The problem states: find the volume of the solid bounded by the cylinder x=y^2 and the planes z=0 and z=4-x. I'm supposed to solve using polar, and I've gotten the bounds for theta and z, but I'm not sure how to find the bounds for r. Can somebody please help me as soon as possible???? :confused:

The problem states: find the volume of the solid bounded by the cylinder x=y^2 and the planes z=0 and z=4-x. I'm supposed to solve using polar, and I've gotten the bounds for theta and z, but I'm not sure how to find the bounds for r. Can somebody please help me as soon as possible???? :confused:
You are required to use polar coordinates? That's vicious! The whole point of using different coordinate systems is to use the one best for the problem. Here that is clearly Cartesian coordinates!

Ah, well.
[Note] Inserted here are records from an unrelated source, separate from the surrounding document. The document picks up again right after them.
Approximate values from a learned model for real and hypothetical materials.

We ran ML-r²SCAN on tetragonal Y$_5$Cu$_4$Ag [#123] and found that its interband contribution to ε$_2$ at 5 eV is 7.54.
We ran ML-r²SCAN on NbRhZn2 [Pmmn] and found that its interband contribution to ε$_2$ at 5 eV is 10.4.
We ran ML-r²SCAN on ZnPGa4 [P-3] and found that its interband contribution to ε$_2$ at 5 eV is 5.42.
When tetragonal YAg [#129] is calculated with ML-r²SCAN, the interband contribution to ε$_2$ at 5 eV is 4.83.
When Y2Rh5Co2Bi [P4/mmm] is calculated with ML-r²SCAN, the interband contribution to ε$_2$ at 5 eV is 9.0.
We ran ML-r²SCAN on tetragonal SrAgGa$_3$ [#119] and found that its interband contribution to ε$_2$ at 5 eV is 5.43.
We ran ML-r²SCAN on cubic YAu$_2$In [#225] and found that its interband contribution to ε$_2$ at 5 eV is 7.05.
When tetragonal Cu$_3$Ni$_4$IrOsPt$_3$ [#129] is calculated with ML-r²SCAN, the interband contribution to ε$_2$ at 5 eV is 5.53.
When Ba2CuPo2F2 [P-4m2] is calculated with ML-r²SCAN+rVV10, the interband contribution to ε$_2$ at 5 eV is 4.98.
We ran ML-r²SCAN on tetragonal Ca$_2$Sc$_4$Ga$_3$Ge [#115] and found that its interband contribution to ε$_2$ at 5 eV is 7.01.
When Sr2Ag3InV4 [P-4m2] is calculated with ML-r²SCAN, the interband contribution to ε$_2$ at 5 eV is 4.69.
We ran ML-r²SCAN on hexagonal CaVGe$_3$ [#194] and found that its interband contribution to ε$_2$ at 5 eV is 10.6.
When hexagonal Nb$_3$CuC$_2$ [#194] is calculated with ML-r²SCAN, the interband contribution to ε$_2$ at 5 eV is 10.6.
We ran ML-r²SCAN on orthorhombic Hf$_2$VCo$_2$ [#71] and found that its interband contribution to ε$_2$ at 5 eV is 8.8.
When ZrHf3V8 [P3m1] is calculated with ML-r²SCAN, the interband contribution to ε$_2$ at 5 eV is 8.7.
When orthorhombic ThRu$_2$Ga$_2$ [#70] is calculated with ML-r²SCAN, the interband contribution to ε$_2$ at 5 eV is 9.6.
When monoclinic Pd$_3$Ag$_2$Ga$_8$ [#10] is calculated with ML-r²SCAN, the interband contribution to ε$_2$ at 5 eV is 5.57.
We ran ML-r²SCAN on monoclinic SrAg$_2$Sn$_3$ [#12] and found that its interband contribution to ε$_2$ at 5 eV is 4.23.
When Sr2ZrIrS6 [Fm-3m] is calculated with ML-r²SCAN, the interband contribution to ε$_2$ at 5 eV is 7.43.
We ran ML-r²SCAN on tetragonal Y$_5$GaS$_4$ [#87] and found that its interband contribution to ε$_2$ at 5 eV is 4.75.
We ran ML-r²SCAN+rVV10 on orthorhombic In$_2$Si$_2$Bi$_3$ [#65] and found that its interband contribution to ε$_2$ at 5 eV is 3.62.
We ran ML-r²SCAN on cubic MgIrCuZn [#216] and found that its interband contribution to ε$_2$ at 5 eV is 5.67.
When orthorhombic YbNiLa [#62] is calculated with ML-r²SCAN, the interband contribution to ε$_2$ at 5 eV is 4.85.
We ran ML-r²SCAN on orthorhombic C$_5$Pt$_6$ [#65] and found that its interband contribution to ε$_2$ at 5 eV is 7.93.
When orthorhombic Ca$_3$ZnAl [#63] is calculated with ML-r²SCAN, the interband contribution to ε$_2$ at 5 eV is 3.32.
When NbCrAl2 [Fm-3m] is calculated with ML-r²SCAN, the interband contribution to ε$_2$ at 5 eV is 9.6.
We ran ML-r²SCAN on orthorhombic MgTi$_2$Al [#65] and found that its interband contribution to ε$_2$ at 5 eV is 7.20.
When hexagonal GeCoW [#194] is calculated with ML-r²SCAN, the interband contribution to ε$_2$ at 5 eV is 13.7.
We ran ML-r²SCAN on tetragonal SrNi$_4$Zn$_8$ [#139] and found that its interband contribution to ε$_2$ at 5 eV is 5.26.
When AgBiSn2Te4 [P2/m] is calculated with ML-r²SCAN+rVV10, the interband contribution to ε$_2$ at 5 eV is 3.02.
When hexagonal Ba$_2$Ca$_5$Ag$_{10}$Rh$_2$ [#193] is calculated with ML-r²SCAN, the interband contribution to ε$_2$ at 5 eV is 3.51.
We ran ML-r²SCAN on cubic MgN [#221] and found that its interband contribution to ε$_2$ at 5 eV is 2.13.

TiTa3Nb (space group C2/m) by ML-r2SCAN meta-GGA -> phonon-limited resistivity at 300 K 50 μΩ cm
Ge12Si13Se75 glass by ML-HSE06 hybrid DFT (remark: a learned potential made the glass) -> estimated gap without tail states 2.5 eV
Ca2AuGa (space group P2_1/m) by ML-r2SCAN meta-GGA -> plasma frequency 3.5 eV
CH6N2O3(010) surface (space group Pbcn), from the bulk band edges by ML-HSE06 hybrid DFT -> ionization energy 7.5 eV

Estimates, from a fitted model

For each compound: ML-estimated bulk modulus [GPa]; ML-estimated Debye temperature [K]
KFe$_{4}$P$_{12}$: 135 647
Er$_{2}$Ge$_{4}$SN$_{6}$: 143 450
KBr3: 9.4 124
Sm$_{2}$Hf$_{2}$O$_{7}$: 175 459
Nb$_{0.83}$W$_{0.17}$O$_{3}$: 114 435
Zr$_{4}$N$_{5}$: 212 588
TbNiO3: 183 459
Ge$_{0.99}$Al$_{0.01}$Te: 36.5 215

* C3H9F2CuNO2 (P21/c): ML-r2SCAN+rVV10 shifted to the HSE06 gap n(589 nm) 1.55
* MgO₄Ti₂ (P2₁): ML-r2SCAN+U and HSE06 maximum IR mode intensity 925 km/mol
# ML estimates for real and hypothetical materials

Compound  Space group  System  Functional  Result
Ca2LaO6Sb  Fmmm, #69  -  ML-r²SCAN  vibrational free energy (100 K) 57.6 meV/atom
Co2Fe8RhRu4V5  P2/m, #10  -  ML-r²SCAN  resistivity times mean free path along best axis 12.8 ×10⁻¹⁶ Ω m²
P2Rh8Sr4Ti  C2/c, #15  -  ML-r²SCAN  interband ε2 (5 eV) 6.12
Sr-Pt-Zn-Ga compound Sr2Pt4Zn3Ga  P-4m2, #115  -  ML-r²SCAN  width of hyperbolic range 0.000 eV
cesium sodium gallium phosphide CsNa8Ga3P6  Fmm2, #42  -  ML-r²SCAN  electron mass (along c) 0.34 m_e
sodium copper indium telluride Na2CuInTe3  P21/c, #14  -  ML-r²SCAN  vibrational free energy (600 K) -235 meV/atom
ordered Mg1.5Zn0.5V2Ag  P21/c, #14  -  ML-r²SCAN  states at Fermi level 0.494 per eV per atom
BaNi4O8  R-3m  -  ML-r2SCAN+U  bulk over shear modulus 2.10
zirconium strontium telluride Zr6SrTe  Pm-3, #200  -  ML-r²SCAN  lowest plasmon 15.3 eV
Cs5Mg8Zn12As5P10  P-1  at 300 K  ML-r²SCAN  lattice thermal conductivity (c) 1.01 W/(m K)
scandium gallium gold sulfide Sc6GaAu2S3  P63/mmc, #194  -  ML-r²SCAN  daylight through a 10 nm film 39.7 %
O18SiSn4Te6  Pcca, #54  -  ML-r2SCAN+rVV10  magnetic moment 0.000 μB per atom
AsBe2O7P  Cm, #8  -  ML-HSE06  estimated least direct gap 6.61 eV
AuI4KO12  P1, #1  at a temperature of 300 K  ML-r²SCAN  median free path (heat carriers) 10.9 nm
yttrium silver silicide YAg9Si3  C2/m, #12  -  ML-r²SCAN  permittivity at 633 nm (ε1) -6.6
CsSnBrCl2  I4/mcm  -  ML-HSE06  estimated least direct gap with spin-orbit coupling 1.06 eV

{"compound": "amorphous Si₄₃C₃₁Cu₁₄N₁₂ (density 2.462 g/cm³)", "method": "ML-DFT (r2SCAN)", "remark": "a learned potential made the glass", "DC dielectric constant": 12.2}
{"compound": "TbHg(110) (Pm3̄m)/LaScO₃(100) (Pnma) interface", "method": "ML-r2SCAN+rVV10 with HSE06 band edges", "remark": "this method failed a lab check; 4f levels left out", "Φ_Bn [eV]": 1.48}
{"compound": "Fm-3m Au(111) on Pmn21 AgCd2GaS4(100)", "method": "ML-r2SCAN+rVV10 with HSE06 band edges", "remark": "this method failed a lab check", "Φ_Bn [eV]": 0.91}
{"compound": "MnTa on amorphous SiO2", "method": "ML-DFT (r2SCAN)", "remark": "a learned potential made the glass; this method failed a lab check", "metal gate effective work function [eV]": 4.10}
{"compound": "Au(111) bonded to NaCl(001)", "method": "ML-r2SCAN+rVV10", "remark": "this method failed a lab check", "work of separation (WoS) [J/m^2]": 0.41}
{"compound": "(1 1 0)-oriented InTl₂AlO₆ surface", "space_group": "C2/c, monoclinic", "method": "ML-DFT (PBEsol)", "surface formation energy [J/m^2]": 0.84}
{"compound": "largely disordered Hf3Cr on amorphous ZrO2", "method": "ML-DFT (r2SCAN)", "remark": "a learned potential made the glass", "unrelaxed work of adhesion [J/m^2]": 4.68}
{"compound": "TiSi₃/a-HfSiO₄ interface", "method": "ML-DFT (r2SCAN)", "remark": "a learned potential made the glass", "unrelaxed work of adhesion [J/m^2]": 0.98}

Neural-network predictions for possibly hypothetical materials (not first-principles results)

When the β-Al1.25In0.25Ga0.5O3/β-(AlxGa1−x)2O3 (x = 0.25) interface (substrate: β-In0.25Ga1.75O3(010)) is calculated with an ML model of a dielectric-dependent hybrid+SOC (remark: this method failed a lab check), the valence band offset ΔEv (positive if lower in β-Al0.5Ga1.5O3) is -0.23 eV.
When the β-Al0.75In0.5Ga0.75O3/β-AlInxGa1−xO3 (x = 0.5) interface (substrate: β-Al0.25Ga1.75O3(010)) is calculated with an ML model of a dielectric-dependent hybrid+SOC (remark: this method failed a lab check), the valence band offset ΔEv (positive if lower in β-AlIn0.5Ga0.5O3) is 0.09 eV.
We ran an ML model of a dielectric-dependent hybrid+SOC on the KTaO3/NaSbO3 interface (substrate: PbSn0.75Ti0.25O3(001)) (remark: this method failed a lab check) and found that its valence band offset ΔEv (positive if lower in NaSbO3) is 0.41 eV.
When PbTiO3/CaZrO3 on KNbO3(001) is calculated with an ML model of a dielectric-dependent hybrid+SOC (remark: this method failed a lab check), the valence band offset ΔEv (positive if lower in CaZrO3) is 1.52 eV.
When KNb0.75Sb0.25O3/NaSbO3 on KTaO3(001) is calculated with an ML model of a dielectric-dependent hybrid+SOC (remark: this method failed a lab check), the valence band offset ΔEv (positive if lower in NaSbO3) is 0.34 eV.
When the NaTaxSb1−xO3 (x = 0.5)/CaxPb1−xZrO3 (x = 0.5) interface (substrate: PrScO3(001)) is calculated with an ML model of a dielectric-dependent hybrid+SOC (remark: this method failed a lab check), the valence band offset ΔEv (positive if lower in Ca0.5Pb0.5ZrO3) is -1.41 eV.
When the SrSnxGe1−xO3 (x = 0.75)/KTaxNb1−xO3 (x = 0.5) interface (substrate: LaAl0.75Sc0.25O3(001)) is calculated with an ML model of a dielectric-dependent hybrid+SOC (remark: this method failed a lab check), the valence band offset ΔEv (positive if lower in KTa0.5Nb0.5O3) is -0.30 eV.
We ran an ML model of a dielectric-dependent hybrid+SOC on Ba0.5Ca0.5Hf0.25Ti0.75O3/BaZrO3 on La0.5Bi0.5In0.5Y0.5O3(001) (remark: this method failed a lab check) and found that its valence band offset ΔEv (positive if lower in BaZrO3) is 0.48 eV.
When the KxNa1−xNbO3 (x = 0.5)/LaAlxSc1−xO3 (x = 0.25) interface (substrate: LaSc0.25In0.75O3(001)) is calculated with an ML model of a dielectric-dependent hybrid+SOC (remark: this method failed a lab check), the valence band offset ΔEv (positive if lower in LaAl0.25Sc0.75O3) is 0.29 eV.
We ran an ML model of a dielectric-dependent hybrid+SOC on the KTaxSb1−xO3 (x = 0.5)/YScO3 interface (substrate: LSAT(001)) (remark: this method failed a lab check) and found that its valence band offset ΔEv (positive if lower in YScO3) is -0.62 eV.
We ran an ML model of a dielectric-dependent hybrid+SOC on the β-(InxGa1−x)2O3 (x = 0.125)/β-Al0.25In0.25Ga1.5O3 interface (substrate: β-Al1.5In0.5O3(001)) (remark: this method failed a lab check) and found that its valence band offset ΔEv (positive if lower in β-Al0.25In0.25Ga1.5O3) is -0.02 eV.
When the La0.5Y0.5Sc0.75Lu0.25O3/NaSbO3 interface (substrate: NaNbO3(001)) is calculated with an ML model of a dielectric-dependent hybrid+SOC (remark: this method failed a lab check), the valence band offset ΔEv (positive if lower in NaSbO3) is 1.19 eV.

Estimates, from a fitted model

For each compound: ML-estimated thermal conductivity [W/(cm K)]; ML-estimated melting point [K]
Tl9LaTe6 0.0045, 977
La0.5Sm0.5P3O9 0.022, 1197
rhombohedral Sr3GaFeO6 (R-3c) 0.027, 1759
LuPSe4 0.021, 1186
Hf3Ni3P4 0.062, 1985
Pm Sr5Ca3Ge4 0.011, 1468
CeOS2Sb 0.009, 1413
Y2OF4 0.032, 1776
Values estimated by a neural network:

[ML-DFT (r2SCAN)] Zn₂Ag₄InSn₃ (P-4m2, no. 115): mean sound speed = 1.5 km s⁻¹
[ML-r²SCAN+rVV10] Ag₂As₂O₅F₂ (C2/c, no. 15): mean sound speed = 1.8 km s⁻¹
[ML-DFT (r2SCAN)] PdAl₆Bi₂ (P-62m, no. 189): mean sound speed = 1.9 km s⁻¹
[ML-DFT (r2SCAN)] Ni5As (C2/m): mean sound speed = 3.1 km s⁻¹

The difficulty is that the boundary is made of two distinct parts: the parabola x=y^2 and the line x= 4. At (4, 2), tan(theta)= 4/2= 2. For theta from 0 to arctan(2), r goes from 0 out to x= 4= r cos(theta) so r goes from 0 to 4/cos(theta). For theta from arctan(2) to pi/2, r goes from 0 to y= x^2 or rsin(theta)= r^2cos^2(theta): r= sin(theta)/cos^2(theta). Because of the symmetry, I would recommend you not worry about the lower half-plane. Just integrate with theta from 0 to pi/2 and double.